After struggling in his previous seven starts, Wakefield (5-6) allowed one run and four hits in seven innings. And after walking 25 batters in his previous six starts, Wakefield had no walks.
The humidity on a 75-degree night might have helped.
"I was able to get the ball down a little more," Wakefield said. "When you make a mistake down, it's better than making a mistake up."
Wakefield made few of them, and the Red Sox gave him an early lead.
Kevin Youkilis homered with two outs in the first, and Damon made it 2-0 in the fifth when he pulled a 1-1 pitch into the right-field stands. That made Damon the 30th active player with 1,000 runs.
The series at Wrigley Field was the first meeting in the regular season between the teams known more for their curses than their postseason success until the Red Sox broke through and won the World Series last season. The Cubs haven't done that since 1908.
"The atmosphere was amazing," Damon said.
Damon's two-run triple in the sixth made it 5-0 and chased Cubs starter Glendon Rusch (5-2). Kevin Millar started the rally with a leadoff single to left and scored when Wakefield forced Mark Bellhorn at second for the inning's second out. Damon tripled to left-center, driving in Doug Mirabelli and Wakefield.
After allowing five runs in his previous four starts, Rusch gave up 11 hits in 5 2/3 innings and tied a season high with seven strikeouts.
The Red Sox had 17 hits, the most allowed by the Cubs this season.
"They got one clutch hit obviously in the sixth that hurt us," Rusch said. "Other than that, the solo homers you can take. I don't think you can ever knock yourself out of the game giving up two or three solo home runs. But when you give up the big inning like I did in the sixth, that takes us out of the game."
After scoring 21 runs in the first two games of the series, the Cubs couldn't figure out Wakefield's knuckleball. Wakefield had been 2-5 with a 6.97 ERA in his previous seven starts.

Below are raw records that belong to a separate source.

| Crystal | Case | Functional | Remark | Result |
|---|---|---|---|---|
| amorphous SiO2 with 4.1 OH per nm² | etch step (*O)2Si(OH)2 + H2O(g) + H2O(g) → (*O)Si(OH)3 + *OH + H2O(g) (H2O breaking the Si-O back bond, with a second H2O as the proton's relay; once the site has reacted with 1 H2O), at the Si that starts bonded to O at 1.62, O at 1.63, O at 1.63 and O at 1.64 Å, whose 1.63 Å bond breaks, 1.45 nm² cell | HSE06-D3(BJ)//r2SCAN+rVV10 with a ωB97M-V cluster correction | r2SCAN+rVV10 missed its lab check on barriers; a higher saddle may lie on the way; one patch of a glass that a learned potential made; one site of one small amorphous model; the surface is metastable, as it has a lower form | activation barrier (from the adsorbed state) 1.31 eV; transition-state energy (relative to the separated reactants) 0.01 eV; reverse barrier (from the adsorbed products) 0.91 eV |
| pristine Si0.5Ge0.5(100) with tilted dimers in a p(2×2) arrangement | reaction PH2(tBu) → PH(tBu)* + H* (PH2(tBu) = (tert-butyl)phosphine), 1.22 nm² cell | HSE06-D3(BJ)//r2SCAN+rVV10 | r2SCAN+rVV10 missed its lab check on barriers; a lower path may exist; one random arrangement of the alloy | activation barrier (from the adsorbed state) 1.02 eV; transition-state energy (relative to the separated reactants) -0.96 eV |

{"formula": "Hf2CaSrO6", "sg": "P4/mmm", "xc": "SevenNet-l3i5 (machine-learned potential)", "cell volume per atom [Å^3/atom]": 14}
Simulation summary

- VTiC2 (P4/mmm): r2SCAN meta-GGA bulk elastic modulus 290 GPa
- Ba2LaLuGa2O8 (P21), (021) surface: r2SCAN meta-GGA surface energy 1.03 J/m2
- ZrLaN2 (R-3m): r2SCAN meta-GGA calculated band gap Eg 0.00 eV
- Cs3TaO6 (Fmm2): HSE06 hybrid DFT calculated Eg (direct) 5.14 eV, calculated electronic band gap Eg with SOC included 5.01 eV, crystallographic density Dx 5.02 g/cm^3, energy above the convex hull of competing phases 100 meV atom⁻¹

Calculated properties

Q: What does PBEsol+D3(BJ) give for cubic La4As3N in Pm-3m (remark: doubtful: it includes the strain energy of another functional's geometry)?
A: The energy of mixing from LaN and LaAs in the Fm-3m structure is 260.1 meV/atom.

Task: estimate the MACE-MPA-0 (machine-learned potential) result for tetragonal La2AsN in P4/mmm.
Answer: energy of mixing from LaN and LaAs in the Fm-3m structure 360.2 meV/atom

| crystal | space group | functional | mean distance between the Lu site and its first-shell neighbors [angstrom] |
|---|---|---|---|
| LuAlO3 | Cm, #8 | DFT-PBE | 2.269 |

{"formula": "first intermediate in the aqueous cleavage of the Zn-O bond of Zn(OH)(H2O)2-OGa(OH)2(H2O) (a cluster model of an oxide of In, Ga, Zn or Sn, such as IGZO or ITO) by HF2⁻", "case": "3 further explicit waters, etchant at 1 mol/L, a path on which the metal first binds the new group; at this point: with the bond whole and a new group other than water on the metal", "xc": "ωB97M-V/SMD//B3LYP-D4", "Zn-O WBO (bond to leaving group)": 0.15, "IAO-derived charge of the zinc center [e]": 1.58, "partial charge on the leaving oxygen from intrinsic atomic orbital analysis [e]": -0.98, "Wiberg bond order of the new Zn–F bond": 0.19}
{"formula": "intermediate in the aqueous cleavage of the Zn-O bond of Zn(OH)(H2O)2-OZn(OH)(H2O)2 (a cluster model of an oxide of In, Ga, Zn or Sn, such as IGZO or ITO) by NH3", "case": "3 further explicit waters, etchant at 1 mol/L, a path on which the metal first binds the new group; at this point: with the bond whole and a new group other than water on the metal", "xc": "ωB97M-V/SMD//B3LYP-D4", "Zn-O WBO (bond to leaving group)": 0.15, "IAO-derived charge of the zinc center [e]": 1.53, "partial charge on the leaving oxygen from intrinsic atomic orbital analysis [e]": -1.18, "Wiberg bond order of the new Zn–N bond": 0.19}
{"formula": "first intermediate in the aqueous cleavage of the Zn-O bond of Zn(OH)(H2O)2-OGa(OH)2(H2O) (a cluster model of an oxide of In, Ga, Zn or Sn, such as IGZO or ITO) by oxalic acid", "case": "3 further explicit waters, etchant at 1 mol/L, a path on which the metal first binds the new group; at this point: with the bond whole and a new group other than water on the metal", "xc": "ωB97M-V/SMD//B3LYP-D4", "Zn-O WBO (bond to leaving group)": 0.12, "IAO-derived charge of the zinc center [e]": 1.56, "partial charge on the leaving oxygen from intrinsic atomic orbital analysis [e]": -0.94}
{"formula": "first transition state in the aqueous cleavage of the Zn-O bond of Zn(OH)(H2O)2-OZn(OH)(H2O)2 (a cluster model of an oxide of In, Ga, Zn or Sn, such as IGZO or ITO) by HF", "case": "3 further explicit waters, etchant at 1 mol/L, a path on which the metal first binds the new group; at this point: Zn-F forms", "xc": "ωB97M-V/SMD//B3LYP-D4", "Zn-O WBO (bond to leaving group)": 0.21, "IAO-derived charge of the zinc center [e]": 1.56, "partial charge on the leaving oxygen from intrinsic atomic orbital analysis [e]": -1.16, "Zn-F Wiberg bond order (forming bond)": 0.04}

Computed values

According to PBE0-D3(BJ), the gas-phase reaction SnCl3Br → SnCl2Br + Cl has a R(Sn-Cl_LG) in the reactant, LG = leaving group of 2.294 Å, a total WMBO to the leaving ligand of 0.84, a k<sub>rel</sub> (relaxed force constant) of the bond undergoing dissociation of 246 N/m, a q<sub>Bader</sub>(leaving ligand) in the reactant of -0.52 e and an electronic dissociation energy with fragments kept at their geometries in the reactant of 348 kJ mol⁻¹.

Simulation summary

The point defect V$_{Sb}$[0] in sodium antimonite (C2/c) (pure-element reservoirs, 32-atom supercell) was studied in DFT (r2SCAN) (remark: doubtful: a reported test of magnetic order or of stability may not show what is said of it), where its E$_{form}$ equals 2.52 eV.

Within MACE-MPA-0 (machine-learned potential), a neutral C vacancy in Si2COS (Cc) (30-atom cell, from the pure elements) is found to have an E$_{form}$ of 0.80 eV.

The point defect V$_{Sr}$[0] (9-fold site) in strontium disilicide (Pnma) (Si-rich limit, 24-atom supercell) was studied in PBE+D4 (remark: doubtful: it includes the strain energy of another functional's geometry), where its E$_{form}$ equals 3.56 eV.

The point defect Hg$_{Zn}$[0] in Zn$_{3}$Hg$_{3}$Se$_{3}$Te$_{2}$S (P31m) (pure-element reservoirs, 36-atom supercell) was studied in DFT (r2SCAN), where its E$_{form}$ equals 1.04 eV.

The point defect V$_{Se}$[0] (site 4 of 5) in Pt$_{3}$TeSe$_{5}$ (Cm) (pure-element reservoirs, 27-atom supercell) was studied in PBE+D3(BJ), where its E$_{form}$ equals 1.88 eV.

The point defect V$_{O}$[0] (site 2 of 6) in indium gallium oxide (InGa$_{3}$O$_{6}$) (Cm) (pure-element reservoirs, 30-atom supercell) was studied in MACE-MPA-0 (machine-learned potential), where its E$_{form}$ equals 4.46 eV.

Within SevenNet-0 (machine-learned potential), the point defect V$_{O}$[0] (site 3 of 6) in hafnium zirconium oxide (Hf$_{3}$ZrO$_{8}$) (Amm2) (pure-element reservoirs, 24-atom supercell) is found to have an E$_{form}$ of 6.74 eV.

Within DFT (PBE), a neutral C interstitial in MoSiC2 (P3m1) (32-atom cell, from the pure elements) is found to have an E$_{form}$ of 1.86 eV.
Computed values

With DFT (r2SCAN), we obtain for Ga_{Cd} (site 2 of 2) in Cd2MgTe3 [Cc] (1-in-12 replacement) (remark: doubtful) a substitution energy of 1.28 eV.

"We were just dying for a solid start," Boston manager Terry Francona said. "He pitched great. He contributed with his bat, on the bases. He was outstanding, and we needed it."
Wakefield singled, scored and drove in a run. He joked that as he was running from first to home, the only thought crossing his mind was, "Oh my God. I hope I have enough gas to make it."
He had plenty in his tank Sunday.
- Cubs pitcher Carlos Zambrano does not expect to miss his next start after spraining his left big toe on an awkward slide into second base Saturday night. "(Saturday) night, when I got home, it was better," said Zambrano, who is scheduled to start Friday against the Yankees in New York.
- Cubs RHP Kerry Wood, on the DL with a sore shoulder, is scheduled to make a rehab start Monday at Triple-A Iowa.
- Mirabelli, who had been on the DL since May 20 with a sprained left wrist, started for Boston after being activated from the DL before the game. The Sox sent catcher Kelly Shoppach to Triple-A Pawtucket.
- Francona will miss Monday's home game against Cincinnati to attend his daughter's high school graduation.
- David Ortiz, Trot Nixon and Bill Mueller were not in the starting lineup.